The Boston Celtics won five straight games before getting blown out by the top-seeded Milwaukee Bucks in Game 2 of their Eastern Conference semifinals series, and even still they have two chances at TD Garden to take a commanding lead in their quest to reach a third straight conference finals. They have looked little like the team that publicly griped its way through a season marked by underachievement.
One reason for that, a number of Celtics players told ESPN’s Jackie MacMullan, is they turned off their phones. They paid too much attention to what the media said about them — where they ranked as players or earners or trade assets — and what they said about each other through the media. Irving passive-aggressively called out Boston’s young players publicly, who in kind passive-aggressively called out Irving, and it was churned through the NBA’s content machine in a vicious cycle.
They didn’t actually talk to each other, instead relying on their social media feeds to inform them of what was happening in their own locker room, which is about as apt a commentary on today’s society as an NBA team can make. Then, according to MacMullan, Jaylen Brown confronted Irving in January, and Irving heard him out to the point he was personally counseling teammates in the weeks before the playoffs.
This is great news if you’re a Celtics fan, because for a while there, it really looked as though Irving was dousing the team in gasoline, lighting a match and preparing to walk away from the wreckage in free agency. If all it took was for the Celtics to stop listening to, as Irving put it, “fake basketball analysts,” more power to them.
"I've been playing basketball a lot longer than some of these people analyzing the game," he told ESPN. "I'm an actual genius when it comes to this game. If you ask me about basketball, I will talk all day. If you ask me about spacing at the 3:33 mark of the second quarter, I will gladly explain it. I'll tell you what plays worked, about adjustments we make. But when it comes to personal things, or comparing myself to my NBA brothers, like, 'Do you think you are better than this guy?' I'm out."
I'm an actual genius when it comes to this game.
That’s the pull-quote here, and it could be rich coming through the lens of the guy who thought the Earth was flat because he watched a bunch of Instagram videos. In that case, it’s probably a good thing he put down his phone and recalibrated.
Instead, look at it through this lens: Irving is a basketball genius. He is a wizard with arguably the best handle ever. He delivered the dagger that defeated the greatest regular-season team in NBA history. He has played for Mike Krzyzewski and with LeBron James. He is one of the 10-best people in the world currently working in his profession. (Sorry about the ranking there, but it’s true.) You don’t get to that level without an understanding of the game that exceeds the 99.99999999999 percent of people who in their lifetimes have never achieved what he has done by age 27.

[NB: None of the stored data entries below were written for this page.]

First-principles data

r²SCAN+rVV10 gives the (01-18) surface of CdInPSe [R3m] a surface energy of 0.65 J/m².
DFT (r2SCAN) predicts that the Pd15P2(11-20) surface [R-3] has a surface energy of 1.51 J/m².
DFT (r2SCAN) gives the HfCu2K2Se4(20-1) surface [C2/m] a surface energy of 0.29 J/m².
DFT (r2SCAN) gives the Al2VTi(110) surface [P4/mmm] a surface energy of 1.78 J/m².
r²SCAN+D4 gives the NbTeSe(0001) surface [R3m] a surface energy of 0.16 J/m².
r²SCAN+rVV10 gives the Ni5Ta(11-2) surface [C2/m] (non-spin-polarized) a surface energy of 2.75 J/m².
DFT (r2SCAN) gives the Zr5HfN3(110) surface [Cmmm] a surface energy of 2.02 J/m².
DFT (r2SCAN) gives the Mo2Si(111) surface [I4/mcm] a surface energy of 2.59 J/m².
DFT (r2SCAN) gives the (001) surface plane of calcium iridate (CaIrO3) [Pnma] a surface energy of 1.50 J/m².
DFT (r2SCAN) gives the Ir4Ni(231) surface [I4/m] a surface energy of 2.71 J/m².
r²SCAN+rVV10 gives the (331) surface plane of potassium metaantimonate (KSbO3) [Fd-3m] (remark: perhaps lowered by a distortion) a surface energy of 1.49 J/m².
r²SCAN+rVV10 predicts that the In3NaAs2Se2(114) surface [P-4m2] has a surface energy of 0.56 J/m².
DFT-LDA predicts that the AlTi3N(023) surface [Cmcm] has a surface energy of 2.43 J/m².
DFT (r2SCAN) gives the Ni9Mg2La(01-18) surface [R-3m] a surface energy of 1.79 J/m².
DFT (r2SCAN) predicts that the Mo3N2(10-17) surface [R-3m] has a surface energy of 2.70 J/m².
DFT (r2SCAN) predicts that the InZn2Zr2(110) surface [P4/mbm] has a surface energy of 1.58 J/m².
DFT (r2SCAN) predicts that the MoLa2N3(101) surface [Immm] has a surface energy of 1.24 J/m².
r²SCAN+rVV10 gives the (010) surface of YVB4 [Pbam] a surface energy of 3.07 J/m².
DFT (PBEsol) predicts that the (201) surface plane of trinickel boride (Ni3B) [Pnma] (non-spin-polarized) has a surface energy of 2.71 J/m².
DFT (r2SCAN) predicts that the (001) surface of CsTl3Se2 [C2/m] has a surface energy of 0.17 J/m².
DFT (PBEsol) gives the CoZr2P(012) surface [P21/m] (non-spin-polarized) a surface energy of 1.75 J/m².
DFT (r2SCAN) predicts that the PdMgGd(20-21) surface [P-62m] has a surface energy of 1.09 J/m².
DFT (r2SCAN) gives the SnCdCu2TeSe3(100) surface [Cm] a surface energy of 0.39 J/m².
DFT (r2SCAN) predicts that the Ir4MgB4(130) surface [P42/n] (remark: perhaps lowered by a distortion) has a surface energy of 1.41 J/m².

Calculated properties

At the GGA-PBEsol level, cubic NbNi4Al (No. 216) shows a Hill-averaged Poisson ratio of 0.316, an aggregate compressional wave velocity V_P of 6.441 km s⁻¹, a transverse acoustic velocity v_T in polycrystalline form of 3.344 km s⁻¹ and a Debye temperature from elastic constants of 485.7 K.
At the r²SCAN level, cubic Cs2ThI6 (No. 225) shows a Hill-averaged Poisson ratio of 0.278, an aggregate compressional wave velocity V_P of 1.843 km s⁻¹, a transverse acoustic velocity v_T in polycrystalline form of 1.021 km s⁻¹ and a Debye temperature from elastic constants of 91.86 K.
According to HISS, SrAg5 (F-43m) has a Hill-averaged Poisson ratio of 0.390, an aggregate compressional wave velocity V_P of 3.114 km s⁻¹, a transverse acoustic velocity v_T in polycrystalline form of 1.322 km s⁻¹ and a Debye temperature from elastic constants of 159.7 K.
At the SOGGA level, KBaBi (F-43m) shows a Hill-averaged Poisson ratio of 0.303, an aggregate compressional wave velocity V_P of 2.581 km s⁻¹, a transverse acoustic velocity v_T in polycrystalline form of 1.371 km s⁻¹ and a Debye temperature from elastic constants of 126.7 K.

Task: estimate the PET-OMat-S (machine-learned potential) result for SnSi2 (P3m1).
Answer: formation enthalpy 0.16 eV/atom

Q: What does PBE give for Sn2Pb5Si (Pm)?
A: The formation enthalpy is 0.28 eV/atom.

Q: What does SevenNet-l3i5 (machine-learned potential) give for InSb?
A: The V/N is 36.7 Å³ per atom.
Experiment gives it a volume of 33.85 Å³/atom (diffraction).

Q: What does PBEsol give for RuNiGe2 (P2_1/m)?
A: The unit cell dimension a is 5.667 Å, the cell parameter along the b axis is 3.105 Å, the c-axis lattice parameter is 6.319 Å, the ρ is 9.113 g/cc, the nearest-neighbor distance averaged over all atoms is 2.395 Å and the angle β between the conventional lattice vectors a and c is 90.40 °.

He certainly knows more about the game than anyone on, say, ESPN’s “First Take,” the hot-take artist panel that Irving joined in September 2017. There are few better decisions Irving could have come to than to tune them out. That alone is worthy of the genius label. It is sound advice for all basketball players, and it is all the better for the Celtics if it solves the locker-room issues they litigated through the media.
All that said, I’m still not entirely sure I understand everything Irving told MacMullan.
"I think this whole business is flawed, by the way the draft is set up, by the way the coaches and the GMs are set up, the way people get fired and traded," he added.
"When you think about putting a leather basketball in a rim, and how many other complicated things happen because of that one simple thing, with our families and our lives, you can understand why people are struggling."
I think he means that you can lose yourself pretty quickly in the game of basketball when you start considering all that factors into the NBA off the court. I think. That, of course, raises questions about what the league would be like without the power structure and media surrounding it. It would be pure, which I think is what guys like Irving and Kevin Durant are always going on about, but it may not be so lucrative.
These are the existential questions commentators love to discuss, because they can be far more interesting than the spacing at the 3:33 mark of the second quarter. Such debates aren’t going to beat the Bucks, though, and that’s what the Celtics are after. Finally. Let the geniuses play basketball and us dummies talk about it.